DESCRIPTION OF THE TASK:
Return, exactly and in full, the lines of the records below starting at the one with "At the HSE06 level, trigonal" and ending at the one with "At the B1WC", and no other lines.

[[ DATA SUPPLIED open ]]

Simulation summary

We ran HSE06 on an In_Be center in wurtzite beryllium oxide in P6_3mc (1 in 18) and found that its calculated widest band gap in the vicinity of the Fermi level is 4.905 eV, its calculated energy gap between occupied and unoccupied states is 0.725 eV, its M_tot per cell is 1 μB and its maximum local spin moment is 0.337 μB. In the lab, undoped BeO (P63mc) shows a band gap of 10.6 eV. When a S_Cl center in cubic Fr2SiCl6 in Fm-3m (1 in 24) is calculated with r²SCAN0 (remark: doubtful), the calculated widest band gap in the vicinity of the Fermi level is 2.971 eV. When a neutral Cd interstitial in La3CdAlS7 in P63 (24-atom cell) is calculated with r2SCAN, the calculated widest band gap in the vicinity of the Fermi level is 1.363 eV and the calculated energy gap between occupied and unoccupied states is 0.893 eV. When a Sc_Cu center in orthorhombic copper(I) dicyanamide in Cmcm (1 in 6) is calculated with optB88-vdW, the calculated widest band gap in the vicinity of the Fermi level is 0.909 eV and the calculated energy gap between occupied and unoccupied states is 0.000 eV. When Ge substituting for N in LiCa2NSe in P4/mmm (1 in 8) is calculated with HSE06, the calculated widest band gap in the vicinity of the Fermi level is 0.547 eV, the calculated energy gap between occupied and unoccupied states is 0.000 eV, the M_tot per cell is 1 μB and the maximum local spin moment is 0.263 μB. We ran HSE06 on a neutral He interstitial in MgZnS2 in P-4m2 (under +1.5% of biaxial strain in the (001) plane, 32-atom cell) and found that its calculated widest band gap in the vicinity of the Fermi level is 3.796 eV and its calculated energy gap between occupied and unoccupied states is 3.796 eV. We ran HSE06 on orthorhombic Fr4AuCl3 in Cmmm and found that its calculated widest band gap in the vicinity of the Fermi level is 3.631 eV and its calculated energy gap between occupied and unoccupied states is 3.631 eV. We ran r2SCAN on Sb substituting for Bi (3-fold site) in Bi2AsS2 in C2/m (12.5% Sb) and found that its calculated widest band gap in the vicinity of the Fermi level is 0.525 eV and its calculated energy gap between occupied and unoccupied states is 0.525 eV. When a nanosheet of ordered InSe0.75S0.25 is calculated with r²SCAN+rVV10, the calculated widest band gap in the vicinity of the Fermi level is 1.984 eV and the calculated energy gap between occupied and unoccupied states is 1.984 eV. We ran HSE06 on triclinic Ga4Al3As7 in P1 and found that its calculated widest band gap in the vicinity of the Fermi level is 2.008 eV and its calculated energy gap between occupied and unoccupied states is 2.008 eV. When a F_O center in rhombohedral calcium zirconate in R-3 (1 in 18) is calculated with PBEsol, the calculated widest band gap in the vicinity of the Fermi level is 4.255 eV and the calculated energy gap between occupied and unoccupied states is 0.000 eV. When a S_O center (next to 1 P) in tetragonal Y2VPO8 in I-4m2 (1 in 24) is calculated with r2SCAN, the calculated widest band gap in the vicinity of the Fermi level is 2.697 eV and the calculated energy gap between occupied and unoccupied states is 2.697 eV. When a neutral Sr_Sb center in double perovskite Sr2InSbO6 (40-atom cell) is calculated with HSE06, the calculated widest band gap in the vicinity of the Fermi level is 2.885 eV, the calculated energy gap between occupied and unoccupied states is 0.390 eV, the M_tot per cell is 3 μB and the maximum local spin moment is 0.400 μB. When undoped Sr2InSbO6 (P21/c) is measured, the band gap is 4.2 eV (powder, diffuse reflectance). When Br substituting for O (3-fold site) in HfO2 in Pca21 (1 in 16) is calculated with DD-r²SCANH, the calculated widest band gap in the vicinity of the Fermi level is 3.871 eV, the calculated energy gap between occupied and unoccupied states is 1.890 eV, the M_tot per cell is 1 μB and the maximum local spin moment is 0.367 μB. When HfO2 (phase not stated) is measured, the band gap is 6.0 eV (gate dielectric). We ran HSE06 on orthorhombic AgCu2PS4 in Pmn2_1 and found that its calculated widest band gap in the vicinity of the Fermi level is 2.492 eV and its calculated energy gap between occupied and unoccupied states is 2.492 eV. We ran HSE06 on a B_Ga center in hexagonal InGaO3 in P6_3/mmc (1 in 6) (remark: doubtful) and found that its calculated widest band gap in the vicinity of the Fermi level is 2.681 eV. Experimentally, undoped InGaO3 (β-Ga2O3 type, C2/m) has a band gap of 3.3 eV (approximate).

[[ DATA SUPPLIED closed ]]
[[ DATA SUPPLIED open ]]

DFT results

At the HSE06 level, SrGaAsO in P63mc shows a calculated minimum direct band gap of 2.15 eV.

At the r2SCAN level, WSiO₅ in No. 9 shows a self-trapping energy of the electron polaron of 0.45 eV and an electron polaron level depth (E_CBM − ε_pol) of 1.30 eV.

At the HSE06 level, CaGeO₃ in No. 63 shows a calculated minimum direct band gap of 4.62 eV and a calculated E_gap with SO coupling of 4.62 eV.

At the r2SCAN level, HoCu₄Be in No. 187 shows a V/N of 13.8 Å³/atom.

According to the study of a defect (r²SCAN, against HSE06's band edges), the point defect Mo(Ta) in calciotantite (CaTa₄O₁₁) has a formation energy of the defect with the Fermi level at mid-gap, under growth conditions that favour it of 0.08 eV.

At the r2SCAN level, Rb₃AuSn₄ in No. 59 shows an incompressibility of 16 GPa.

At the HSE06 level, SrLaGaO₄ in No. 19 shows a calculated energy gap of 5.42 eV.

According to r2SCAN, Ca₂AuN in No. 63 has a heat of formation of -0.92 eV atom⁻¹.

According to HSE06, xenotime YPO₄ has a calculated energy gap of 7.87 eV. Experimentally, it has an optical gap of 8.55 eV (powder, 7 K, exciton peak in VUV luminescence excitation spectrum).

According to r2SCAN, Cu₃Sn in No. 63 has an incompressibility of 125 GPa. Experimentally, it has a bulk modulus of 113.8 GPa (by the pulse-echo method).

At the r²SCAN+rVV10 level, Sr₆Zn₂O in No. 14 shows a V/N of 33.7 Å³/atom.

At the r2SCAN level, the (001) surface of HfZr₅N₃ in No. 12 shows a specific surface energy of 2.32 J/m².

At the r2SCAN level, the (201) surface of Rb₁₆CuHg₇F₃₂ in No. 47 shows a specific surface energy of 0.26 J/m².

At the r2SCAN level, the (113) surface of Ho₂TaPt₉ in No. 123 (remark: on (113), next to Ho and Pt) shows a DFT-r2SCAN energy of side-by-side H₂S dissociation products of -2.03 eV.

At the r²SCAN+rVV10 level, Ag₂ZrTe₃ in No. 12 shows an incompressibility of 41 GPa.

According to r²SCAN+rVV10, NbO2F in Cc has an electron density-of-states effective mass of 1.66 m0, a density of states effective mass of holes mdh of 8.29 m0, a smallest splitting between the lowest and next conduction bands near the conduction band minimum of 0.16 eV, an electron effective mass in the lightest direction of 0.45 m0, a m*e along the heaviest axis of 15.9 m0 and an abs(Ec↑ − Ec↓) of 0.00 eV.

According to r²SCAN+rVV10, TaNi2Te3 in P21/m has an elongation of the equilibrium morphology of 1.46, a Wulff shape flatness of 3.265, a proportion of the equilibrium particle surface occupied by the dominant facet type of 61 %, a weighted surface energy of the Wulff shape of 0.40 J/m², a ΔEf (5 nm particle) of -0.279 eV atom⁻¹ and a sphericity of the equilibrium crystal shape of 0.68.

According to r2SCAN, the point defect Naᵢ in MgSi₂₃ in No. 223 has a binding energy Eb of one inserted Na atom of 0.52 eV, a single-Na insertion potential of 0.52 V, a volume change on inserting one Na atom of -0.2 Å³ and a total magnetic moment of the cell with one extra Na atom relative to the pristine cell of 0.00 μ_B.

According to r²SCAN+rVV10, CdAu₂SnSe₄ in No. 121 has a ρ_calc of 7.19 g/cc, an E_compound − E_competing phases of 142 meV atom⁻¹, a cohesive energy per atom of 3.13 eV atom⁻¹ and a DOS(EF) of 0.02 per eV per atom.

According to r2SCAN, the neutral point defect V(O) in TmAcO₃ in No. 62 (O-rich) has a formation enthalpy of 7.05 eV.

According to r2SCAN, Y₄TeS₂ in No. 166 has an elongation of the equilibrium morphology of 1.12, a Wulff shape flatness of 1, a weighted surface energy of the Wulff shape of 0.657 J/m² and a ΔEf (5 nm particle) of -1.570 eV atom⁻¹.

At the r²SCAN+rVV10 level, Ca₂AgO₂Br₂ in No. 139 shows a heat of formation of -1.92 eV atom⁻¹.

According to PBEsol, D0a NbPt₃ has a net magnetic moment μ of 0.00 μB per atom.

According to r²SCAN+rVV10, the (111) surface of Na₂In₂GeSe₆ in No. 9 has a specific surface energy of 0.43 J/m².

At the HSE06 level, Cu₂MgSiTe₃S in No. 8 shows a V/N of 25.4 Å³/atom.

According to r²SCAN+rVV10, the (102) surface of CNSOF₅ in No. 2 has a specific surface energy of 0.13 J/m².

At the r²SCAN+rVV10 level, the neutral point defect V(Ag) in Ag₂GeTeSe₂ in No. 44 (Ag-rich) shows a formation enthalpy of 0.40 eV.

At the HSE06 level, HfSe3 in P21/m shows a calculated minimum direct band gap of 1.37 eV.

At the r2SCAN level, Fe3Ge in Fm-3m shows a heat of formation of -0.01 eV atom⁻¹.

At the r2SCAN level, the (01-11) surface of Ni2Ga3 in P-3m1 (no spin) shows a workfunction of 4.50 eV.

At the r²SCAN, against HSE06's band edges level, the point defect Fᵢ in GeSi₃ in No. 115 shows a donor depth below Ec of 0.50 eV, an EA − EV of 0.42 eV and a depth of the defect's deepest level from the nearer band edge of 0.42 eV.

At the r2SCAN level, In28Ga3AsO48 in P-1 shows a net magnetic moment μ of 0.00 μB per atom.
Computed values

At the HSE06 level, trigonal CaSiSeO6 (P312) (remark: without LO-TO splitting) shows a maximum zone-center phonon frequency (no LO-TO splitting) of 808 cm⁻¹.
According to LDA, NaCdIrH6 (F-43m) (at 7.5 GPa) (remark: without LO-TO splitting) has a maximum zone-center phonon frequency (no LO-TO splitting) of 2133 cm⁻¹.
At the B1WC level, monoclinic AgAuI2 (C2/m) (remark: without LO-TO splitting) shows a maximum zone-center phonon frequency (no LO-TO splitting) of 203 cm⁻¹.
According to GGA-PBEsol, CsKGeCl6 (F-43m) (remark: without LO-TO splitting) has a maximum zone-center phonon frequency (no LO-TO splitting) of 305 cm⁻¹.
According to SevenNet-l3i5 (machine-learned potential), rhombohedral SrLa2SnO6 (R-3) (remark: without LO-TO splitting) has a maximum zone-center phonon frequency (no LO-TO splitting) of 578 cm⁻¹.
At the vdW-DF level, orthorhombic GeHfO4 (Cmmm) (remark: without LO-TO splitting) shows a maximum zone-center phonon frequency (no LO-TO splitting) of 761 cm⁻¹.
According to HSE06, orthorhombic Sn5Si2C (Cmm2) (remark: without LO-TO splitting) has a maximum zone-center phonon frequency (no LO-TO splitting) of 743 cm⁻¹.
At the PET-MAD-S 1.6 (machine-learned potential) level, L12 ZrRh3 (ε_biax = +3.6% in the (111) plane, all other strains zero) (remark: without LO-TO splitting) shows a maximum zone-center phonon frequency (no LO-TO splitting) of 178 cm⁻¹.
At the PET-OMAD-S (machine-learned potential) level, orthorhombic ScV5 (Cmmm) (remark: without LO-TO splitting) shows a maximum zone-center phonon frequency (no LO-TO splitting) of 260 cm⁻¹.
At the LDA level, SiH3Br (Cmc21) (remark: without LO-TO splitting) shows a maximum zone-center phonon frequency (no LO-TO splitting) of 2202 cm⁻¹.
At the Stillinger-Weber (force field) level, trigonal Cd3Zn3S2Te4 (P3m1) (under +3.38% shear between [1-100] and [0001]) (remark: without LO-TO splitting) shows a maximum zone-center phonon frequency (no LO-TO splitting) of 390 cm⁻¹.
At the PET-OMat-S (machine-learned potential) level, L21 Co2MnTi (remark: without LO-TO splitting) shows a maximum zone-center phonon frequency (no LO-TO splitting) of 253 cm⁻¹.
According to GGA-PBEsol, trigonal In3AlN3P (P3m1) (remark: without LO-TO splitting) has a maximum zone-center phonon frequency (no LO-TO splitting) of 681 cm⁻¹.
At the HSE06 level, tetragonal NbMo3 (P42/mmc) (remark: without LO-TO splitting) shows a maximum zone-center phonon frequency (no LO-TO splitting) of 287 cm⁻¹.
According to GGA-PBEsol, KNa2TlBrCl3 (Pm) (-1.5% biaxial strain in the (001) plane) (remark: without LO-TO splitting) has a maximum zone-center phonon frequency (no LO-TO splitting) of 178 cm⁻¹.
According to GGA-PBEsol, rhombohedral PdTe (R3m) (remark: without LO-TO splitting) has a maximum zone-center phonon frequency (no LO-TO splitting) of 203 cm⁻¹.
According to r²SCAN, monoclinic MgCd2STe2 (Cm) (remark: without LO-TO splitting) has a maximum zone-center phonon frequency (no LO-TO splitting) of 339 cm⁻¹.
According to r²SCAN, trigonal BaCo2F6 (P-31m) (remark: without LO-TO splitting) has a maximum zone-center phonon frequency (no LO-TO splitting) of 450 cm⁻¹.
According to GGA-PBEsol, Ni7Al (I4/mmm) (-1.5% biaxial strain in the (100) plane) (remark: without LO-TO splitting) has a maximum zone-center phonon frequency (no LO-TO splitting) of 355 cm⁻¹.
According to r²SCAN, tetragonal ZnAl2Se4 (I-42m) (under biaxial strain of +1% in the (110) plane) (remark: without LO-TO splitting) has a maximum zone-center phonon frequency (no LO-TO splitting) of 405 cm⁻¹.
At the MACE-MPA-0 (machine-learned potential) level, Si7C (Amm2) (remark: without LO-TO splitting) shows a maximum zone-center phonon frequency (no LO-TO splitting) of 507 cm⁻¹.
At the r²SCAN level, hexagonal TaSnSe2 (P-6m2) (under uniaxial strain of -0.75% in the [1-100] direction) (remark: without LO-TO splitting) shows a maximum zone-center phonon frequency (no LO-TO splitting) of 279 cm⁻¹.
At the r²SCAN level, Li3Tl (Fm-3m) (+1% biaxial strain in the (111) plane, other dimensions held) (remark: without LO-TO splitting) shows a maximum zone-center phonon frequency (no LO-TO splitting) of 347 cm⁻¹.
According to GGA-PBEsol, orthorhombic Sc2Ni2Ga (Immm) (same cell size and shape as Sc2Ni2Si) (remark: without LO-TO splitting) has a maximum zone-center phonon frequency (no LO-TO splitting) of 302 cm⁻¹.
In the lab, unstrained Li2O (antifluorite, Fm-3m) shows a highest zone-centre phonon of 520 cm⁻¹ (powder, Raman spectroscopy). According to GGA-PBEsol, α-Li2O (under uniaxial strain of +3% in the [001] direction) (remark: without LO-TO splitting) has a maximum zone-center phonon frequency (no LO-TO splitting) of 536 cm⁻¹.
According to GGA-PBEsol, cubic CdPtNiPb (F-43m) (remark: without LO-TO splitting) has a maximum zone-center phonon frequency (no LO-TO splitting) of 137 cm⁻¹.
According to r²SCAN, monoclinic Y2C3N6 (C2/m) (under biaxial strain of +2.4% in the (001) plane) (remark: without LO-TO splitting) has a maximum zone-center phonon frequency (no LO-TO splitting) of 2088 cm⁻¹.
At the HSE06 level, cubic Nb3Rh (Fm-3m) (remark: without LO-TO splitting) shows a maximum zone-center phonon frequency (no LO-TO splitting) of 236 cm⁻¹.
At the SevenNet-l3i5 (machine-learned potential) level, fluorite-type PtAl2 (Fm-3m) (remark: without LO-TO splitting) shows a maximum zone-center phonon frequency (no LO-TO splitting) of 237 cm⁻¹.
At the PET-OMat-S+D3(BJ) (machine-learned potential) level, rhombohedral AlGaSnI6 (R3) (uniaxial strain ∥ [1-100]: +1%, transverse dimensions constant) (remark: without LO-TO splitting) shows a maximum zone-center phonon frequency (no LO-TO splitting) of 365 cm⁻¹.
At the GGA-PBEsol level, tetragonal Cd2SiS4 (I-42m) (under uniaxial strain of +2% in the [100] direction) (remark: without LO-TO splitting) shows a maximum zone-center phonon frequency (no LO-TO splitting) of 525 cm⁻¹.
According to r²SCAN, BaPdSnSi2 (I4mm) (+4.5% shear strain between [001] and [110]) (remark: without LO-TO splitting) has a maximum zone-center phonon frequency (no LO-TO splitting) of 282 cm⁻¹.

[[ DATA SUPPLIED closed ]]

FINISHED TASK:
At the HSE06 level, trigonal CaSiSeO6 (P312) (remark: without LO-TO splitting) shows a maximum zone-center phonon frequency (no LO-TO splitting) of 808 cm⁻¹.
According to LDA, NaCdIrH6 (F-43m) (at 7.5 GPa) (remark: without LO-TO splitting) has a maximum zone-center phonon frequency (no LO-TO splitting) of 2133 cm⁻¹.
At the B1WC level, monoclinic AgAuI2 (C2/m) (remark: without LO-TO splitting) shows a maximum zone-center phonon frequency (no LO-TO splitting) of 203 cm⁻¹.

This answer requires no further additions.